I checked the console logs, and sure enough, that warning was sprinkled throughout, just as things started to go to hell for each user.

It all makes sense now…

So here’s what happened: A number of weeks ago we did some major refactoring of the front-end client code. We did a ton of testing on it, but primarily with only two clients. In that testing the code above did not appear to be hit. Rather than take the time to refactor the code with the rest, we assumed it was unnecessary in our application and just commented it out for the time being.

Last week when I was making changes, I came across this, and thought it might be an issue down the road, so I added the warning. I had no idea it would come to bite us so soon. Turns out these “Streams” messages from the server become really important when you have more than two clients, especially when they refresh, and it seems to be exacerbated by the additional data streams.
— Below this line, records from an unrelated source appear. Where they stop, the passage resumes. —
Q: What does ML-DFT (r2SCAN) give for the (1 0 1) face of Ru<sub>2</sub>MnTcO<sub>8</sub> [Pnn2]?
A: The E<sub>surf</sub> is 1.28 J/m2.

Task: estimate the ML-DFT (r2SCAN) result for the (10-10) face of Pd<sub>2</sub>Sb<sub>3</sub> [P6<sub>3</sub>/mmc].
Answer: E<sub>surf</sub> 0.59 J/m2

Task: estimate the ML-DFT (r2SCAN) result for the (201) surface of Ho3Cu3AlSi2 [Cmc21].
Answer: E<sub>surf</sub> 1.46 J/m2

Task: estimate the ML-DFT (r2SCAN) result for the (10-10) face of BaSrIn<sub>35</sub>Cu<sub>9</sub>Pb<sub>21</sub> [P6<sub>3</sub>/mcm].
Answer: E<sub>surf</sub> 0.41 J/m2

Task: estimate the ML-DFT (r2SCAN) result for the (0 0 1) face of Zr<sub>2</sub>CoNi<sub>6</sub>BiP<sub>4</sub> [P2<sub>1</sub>/m].
Answer: E<sub>surf</sub> 1.04 J/m2

Q: What does ML-r2SCAN+rVV10 give for the (01-12) face of Rb<sub>2</sub>O [P-3m1]?
A: The E<sub>surf</sub> is 0.25 J/m2.

Task: estimate the ML-DFT (r2SCAN) result for the (1 5 1) face of Sr<sub>2</sub>Mn<sub>7</sub>V<sub>3</sub>RuO<sub>21</sub> [Cmmm].
Answer: E<sub>surf</sub> 1.06 J/m2

Q: What does ML-DFT (r2SCAN) give for the (11-21) face of CaZn<sub>3</sub>Au<sub>2</sub> [P6/mmm]?
A: The E<sub>surf</sub> is 0.96 J/m2.

Task: estimate the ML-DFT (r2SCAN) result for the (0 0 1) face of Cu<sub>5</sub>AlSi [C2/m].
Answer: E<sub>surf</sub> 1.32 J/m2

Q: What does ML-DFT (r2SCAN) give for the (1 0 0) face of Pd<sub>2</sub>W [Fmmm]?
A: The E<sub>surf</sub> is 2.36 J/m2.

Q: What does ML-r2SCAN+rVV10 give for the (1 1 2) face of NiCu<sub>2</sub>AlTe<sub>4</sub> [I-42m]?
A: The E<sub>surf</sub> is 0.54 J/m2.

Task: estimate the ML-DFT (r2SCAN) result for the (0 1 0) face of RbNa<sub>4</sub>Dy<sub>2</sub>Tm<sub>6</sub>H<sub>3</sub>O<sub>16</sub> [P-1].
Answer: E<sub>surf</sub> 0.67 J/m2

Easy enough, I uncommented the code, performed the required changes for our new client code, ran a quick test locally and then deployed to the server. Jonathan was still up to help test, and everything worked perfectly. Phew.

So, What Have We Learned?

Moral of the story? Well, we did some things well:

Fail Fast – Rather than try to push through with the play test, we acknowledged the issue and pivoted to troubleshooting and then bugfix. We could have attempted to workaround for hours, but in that same amount of time we got a permanent fix.
Enabling debug logging ahead of time – We anticipated that the changes in WebRTC might require troubleshooting, so had logging dialed up to the max. This issue was challenging to replicate in isolation, so having the ability to have everyone send me logs when errors occurred was a huge timesaver

Here’s where we can improve next time:

Don’t Be Lazy – We skipped the offending code twice: once during the initial refactor and again during my bugfixes. We never took the time to thoroughly test or review the importance of it, and this whole issue could have been easily avoided.
Server Monitoring – Even in development, having server alerts configured makes sense. It should be impossible to fill a server’s disk and not know about it.
Test! – Testing multiple connections is challenging without the right setup. Time to create a test environment with multiple users/browsers and monitoring to make sure it’s working correctly and avoid future regressions. Ideally I’ll get this automated in some way so we can run it regularly.

So, not much of a play test, but a bit of a learning experience, and I think we’ll be set up great for our next session. I expect the next recap will be far less developer-focused and will highlight some of the great features we’ve been working on!